The United States is experiencing the worst housing affordability crisis in recent history. This bill will make a significant downpayment on bipartisan solutions to produce more housing that is affordable to working Americans in every state. This is why it has strong bipartisan support.
Every American is impacted directly or indirectly by this crisis – the people we rely on to take care of our kids, serve our food, clean our teeth, and teach in our schools. According to the National Housing Conference’s Paycheck to Paycheck database, the need for affordable housing is clear when comparing to wage data. Childcare workers can afford to rent a one-bedroom apartment in only 15 out of 390 metropolitan statistical areas (MSAs). Cashiers can afford to rent a one-bedroom apartment in only 13 of those MSAs. This is true for higher-paid workers as well. Dental assistants can’t afford to rent a one-bedroom unit in 101 MSAs, and Middle School Teachers cannot afford a one-bedroom apartment in 17 of those areas.
The compromise bill isn’t perfect. We would have liked to see provisions to incentivize more housing for extremely low-income Americans and build and rehab more housing in underserved neighborhoods.
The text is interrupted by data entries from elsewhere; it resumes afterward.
According to HSE, MoSeTe (C2/m) has a DOS near EF (about ±0.2 eV) of 0.341 states/eV per atom.
At the WC level, tungsten arsenide (WAs) (I4₁md) shows a DOS near EF (about ±0.2 eV) of 0.647 states/eV per atom and a mean magnitude of the group velocity on the Fermi surface of 4.003 10⁵ m/s.
At the MS-B86bl level, the Fe-Ni compound FeNi₅ (P6̄2m) (constrained to the PdNi₅ lattice) shows a DOS near EF (about ±0.2 eV) of 0.947 states/eV per atom, a spin polarization near EF of -65.64 % and a maximum site-projected spin moment of 3.055 μB.
At the GGA-PBEsol level, the V-Fe compound V₂Fe (I4/mmm) (constrained to the V₂Ru lattice) shows a DOS near EF (about ±0.2 eV) of 0.947 states/eV per atom, a mean magnitude of the group velocity on the Fermi surface of 3.041 10⁵ m/s, a spin polarization near EF of 29.66 %, a VRH shear modulus G of 67.53 GPa, an isotropic Young's modulus in the Voigt–Reuss–Hill (VRH) scheme of 174.1 GPa and an elastic tensor component C11 of 224.4 GPa.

rhombohedral Ni3Se2, (0001)-oriented surface, 9.5 Å slab by v2-sregTM -> work function φ 5.26 eV
Hf2In5, (100) film, about 10 Å thick, with Zn for the outermost In by HSE12 -> work function φ 3.88 eV
Zn4Pt2Ba, (100)-oriented film, film thickness ~8 Å, plane indexed on the ordered lattice by r²SCAN -> work function φ 3.85 eV
Rh4NbHf5 (space group P4/mmm, tetragonal), (110)-oriented surface, 7.0 Å slab by PBEsol -> work function φ 4.21 eV
SnSr4P (space group P4/mmm, tetragonal), (101)-oriented surface, 13.1 Å slab by MS-B86bl -> work function φ 1.81 eV
NbHf3CN2 (space group I4mm, tetragonal), (100)-oriented surface, 11.2 Å slab by r²SCAN -> work function φ 3.04 eV
Al, (001)-oriented surface, 6.0 Å slab by LDA -> work function φ 4.54 eV; vs observed: work function 4.41 eV (fcc, (001) face)
WSe2, scandium substitutional on tungsten (Sc_W) in a sheet, with 25% scandium by PBEsol -> work function φ 5.31 eV
GaPdMg, (10-10)-oriented film, approximately 8 Å thick, indexed in the ordered unit cell, with In on the outermost Ga sites by BLYP -> work function φ 3.81 eV
HfPdCu (space group I4mm), (100) surface, 8.4 Å film by HSEsol -> work function φ 4.13 eV
ZnAgMn (space group P4/nmm, tetragonal), (110)-oriented surface, 5.9 Å slab by PBEsol -> work function φ 4.63 eV
WFr2OCl5 (space group I4mm, tetragonal), (100)-oriented surface, 10.7 Å slab by r²SCAN -> work function φ 4.48 eV
Zr2TiAl3 (space group P63/mmc), (10-10) surface, 9.3 Å film by PBEsol -> work function φ 3.95 eV
InCu3Au2 (space group P-62m, hexagonal), (10-10)-oriented surface, 17.0 Å slab by HSE06 -> work function φ 4.70 eV
IrZrP (space group P-62m, hexagonal), (10-10)-oriented surface, 22.1 Å slab by r2SCAN+SOC -> work function φ 3.25 eV
Cu2Pd3Mg (space group P-3m1, trigonal), (10-10)-oriented surface, 14.7 Å slab by r²SCAN -> work function φ 4.55 eV
Sn2Cu2Pd (space group P-6m2, hexagonal), (11-20)-oriented surface, 8.8 Å slab by optB88-vdW -> work function φ 4.54 eV
AlNiRuMn (space group F-43m, cubic), (110)-oriented surface, 8.2 Å slab by HSE06 -> work function φ 4.42 eV
Y2CuGa (space group P4/mmm), (110) surface, 7.3 Å film by PBEsol -> work function φ 3.45 eV
Mg2Zn3Ga4 (space group Fmmm), (110) surface, 6.6 Å film by HSE06 (remark: doubtful: the cells may differ in a second way, such as a distortion that only some of them made, so their differences needn't come from the stated change) -> work function φ 4.10 eV
Cu2AgNi (space group R3m, rhombohedral), (11-20)-oriented surface, 5.3 Å slab by HSE06 (remark: doubtful) -> work function φ 4.12 eV
WO2F2, niobium substitutional on tungsten (Nb_W) in a sheet, with 25% niobium by LDA -> work function φ 9.03 eV
CoPt3Ni2 (space group C2/m), (010) surface, 8.0 Å film by HSE06 -> work function φ 4.47 eV
TiZrN2 (space group I41/amd, tetragonal), (001)-oriented surface, 10.9 Å slab by PBEsol -> work function φ 2.52 eV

But we also recognize that the perfect cannot be the enemy of the good, and this is a good bill.
The Low-Income Housing Tax Credit (LIHTC) program is the nation’s most successful housing production tool, responsible for 90% of federally funded affordable construction and financing nearly 3.5 million affordable homes since 1986. The compromise bill reinstates the lapsed 12.5% allocation increase for the years 2023 through 2025 and lowers the 50% bond financing test to 30% for Private Activity Bond allocations in 2024 and 2025. These two provisions will result in hundreds of thousands of new housing units at a time when production is sorely needed.”